If there was a bright spot in this, by staying in Bedford Falls George was able to marry an amazing woman, but unfortunately the honeymoon was abruptly canceled when there was a run on the Bailey Building and Loan, and he had to use his personal savings to help meet withdrawal requests.
One Christmas Eve George was gloating with pride from his brother Harry earning the Congressional Medal of Honor, until his Uncle Billy misplaced $8,000 of customer deposits and he quickly had to start worrying about bankruptcy and prison time. He thought he could drink away his sorrows at a local tavern, until he was punched in the face by another patron.
George Bailey’s life had been a complete letdown.
George determined he couldn’t take anymore, but as he was about to end his own life, he chose to save another instead (which happened to be his guardian angel, Clarence).
Clarence was able to give George a wonderful gift, which was a view of the world as if George had never been born at all.
Recently I was talking with a newer client and they were understandably concerned that shortly after they opened their account it had declined quickly. While chatting about the importance of staying the course the client said:
“It’s not like I want to sell now, I just wish I had never invested at all. I should have put all my money in treasury bills where I can’t lose”
It’s A Wonderful Life is my favorite movie, so George Baileys famous line “I wish I had never been born at all” immediately rang in my head.
Many of us intuitively know that 3, 6, 12, or even 24 months is not enough time to judge an investment strategy, but when we make a decision to invest in something that immediately loses value, we question our decision based on that short-term outcome. If the value would have increased immediately, the decision would not be in question. Judging decisions based solely on the result is not a rational form of evaluation, but it is the way most of the world works. (P.S. my wife often gets called “Monday Morning Quarterback” by me for judging some of my decisions based on the outcomes, #hindsightbias).
When times are bad in markets it is difficult for us to remember all the good that has come from investing.
So what would it have possibly looked like over the long haul if someone never invested at all? Would they end up better off?
History shows us below that the investing has been better than not investing for growing real wealth throughout history. In every decade listed below, the real return of a 60/40 below has significantly outpaced that of One-Month US Treasury Bills.
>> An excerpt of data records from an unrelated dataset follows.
Calculated properties

Compound & Space group & System & Theory & Remark & Result \\
\hline
Mg8Rh3Au & C2/m & - & PET-MAD-S 1.6 (machine-learned potential) & - & isotropic shear modulus μ (Hill approximation) 40.56 GPa; Young's modulus (Voigt–Reuss–Hill average) 103.5 GPa; highest Γ-point phonon frequency of the simulation cell 345.2 cm⁻¹; enthalpy of mixing ΔH$_{mix}$ from the I4/mmm end members Mg$_{2}$Rh and Mg$_{2}$Au 5.069 meV/atom; polycrystalline Poisson's ratio ν (Hill average) 0.276; isotropic aggregate V$_{P}$ 4.805 km/s \\
TiPdNi$_{4}$ & F$\bar{4}$3m & neutral antisite titanium on the palladium sublattice, supercell size: 24 atoms & r2SCAN & - & near-Fermi-level density of states (DOS, window half-width ≈ 0.4 eV) 0.874 states/eV per atom \\
pyrite-type SnO$_{2}$ & Pa$\bar{3}$ & zinc-on-tin substitution, site fraction 1/16 & r2SCAN & - & lattice parameter a 5.094 Å; average bond length at the dopant site (6 nearest neighbors) 2.078 Å; volume change per atom -0.416 % \\
In$_{2}$CrAlO$_{6}$ & R3 & - & PBEsol & - & bulk modulus B$_{0}$ 185 GPa \\
BaLaNO & Pca2$_{1}$ & (100)-oriented surface, film thickness 11.1 Å & PBEsol & - & EA 1.3 eV \\
ZnCN$_{2}$ & I$\bar{4}$2d & (110)-oriented surface, film thickness 12.4 Å & HSE06 & - & surface energy per unit area 0.3 J/m^2 \\
SrBi$_{2}$Al$_{2}$O$_{7}$ & R32 & tin-on-bismuth substitution, site fraction 1/8 & TASK & - & total magnetic moment per cell 0.998 μB; largest local magnetic moment (spin contribution) 0.347 μB \\
CoNi2Zn & I4/mmm & (100) surface, 3.5 Å film & r2SCAN & - & net magnetic moment μ 0.8 μB per atom \\
BaCa$_{2}$Au$_{2}$ & I4/mmm & (100)-oriented surface, film thickness 4.8 Å & r²SCAN+SOC & - & computed energy band gap 0.0 eV \\
Ca2Rh3As & R-3m & neutral As-on-Rh antisite, 24-atom cell, from the pure elements & SOGGA & doubtful: it includes the strain energy of another functional's geometry & defect formation energy -0.3 eV \\
LaZr$_{2}$Sn & Cmcm & - & PET-OMat-S (machine-learned potential) & without LO-TO splitting & highest Γ-point phonon frequency 192 cm⁻¹ \\
Zn$_{2}$SiO$_{4}$-V & - & silver-on-zinc substitution (site 2 of 3), site fraction 1/8 & BEEF-vdW & - & total magnetic moment per cell 0.999 μB; largest local magnetic moment (spin contribution) 0.428 μB \\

For those who say “at least I wouldn’t lose in treasuries” let’s view the inflation-adjusted returns for them from 1973-1979 and 2010-2017. Real wealth is what counts, a return of 6.90% when inflation is 8.80% means you’re still coming out behind in real terms.
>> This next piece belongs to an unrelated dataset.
First-principles data

orthorhombic MgZr2TiBi2 [Immm], +2% biaxial strain in the (001) plane, other dimensions held | DFT (PBE) | average DOS within approximately ±0.2 eV of the Fermi level 0.697 states/eV per atom | energy relative to the unstrained structure 9.276 meV atom⁻¹ | avg. in-plane stress (+ = tension) 3.117 GPa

1973-2017 | Inflation-Adjusted annualized return |
|
Inflation | 4.00% | |
One Month Treasury Bills | 4.70% | 0.67% |
60/40 Balanced Portfolio* | 10.80% | 5.83% |
1973 – 1979 |
Inflation-Adjusted annualized return |
|
Inflation | 8.80% | |
One Month Treasury Bills | 6.90% | -1.75% |
60/40 Balanced Portfolio* | 10.10% | 1.19% |
1980 – 1989 | Inflation-Adjusted annualized return |
|
Inflation | 5.10% | |
One Month Treasury Bills | 8.90% | 3.62% |
60/40 Balanced Portfolio* | 17.17% | 11.48% |
1990 – 1999 | Inflation-Adjusted annualized return |
|
Inflation | 2.90% | |
One Month Treasury Bills | 4.90% | 1.94% |
60/40 Balanced Portfolio* | 11.10% | 7.97% |
2000 – 2009 | Inflation-Adjusted annualized return |
|
Inflation | 2.50% | |
One Month Treasury Bills | 2.80% | 0.29% |
60/40 Balanced Portfolio* | 6.80% | 4.20% |
2010 – 2017 | Inflation-Adjusted annualized return |
|
Inflation | 1.70% | |
One Month Treasury Bills | 0.20% | -1.47% |
60/40 Balanced Portfolio* | 7.90% | 6.10% |
Avoiding markets is the easy route. It allows people to avoid experiencing gut-wrenching declines. But if the emotions can remain neutral, investing in markets is no harder than investing in treasury bills.
George Bailey wanted to take the easy route as well and end his struggles, but the fact that he was able to see the world as if he had never existed helped him gain a new perspective on life. When we see markets drop, it’s good to get a reminder that the historical data is on our side, and long-term wealth may be potentially worse off by never investing at all.
*The 60/40 Balanced Portfolio is based off the Dimensional Balanced Strategy Index Normal.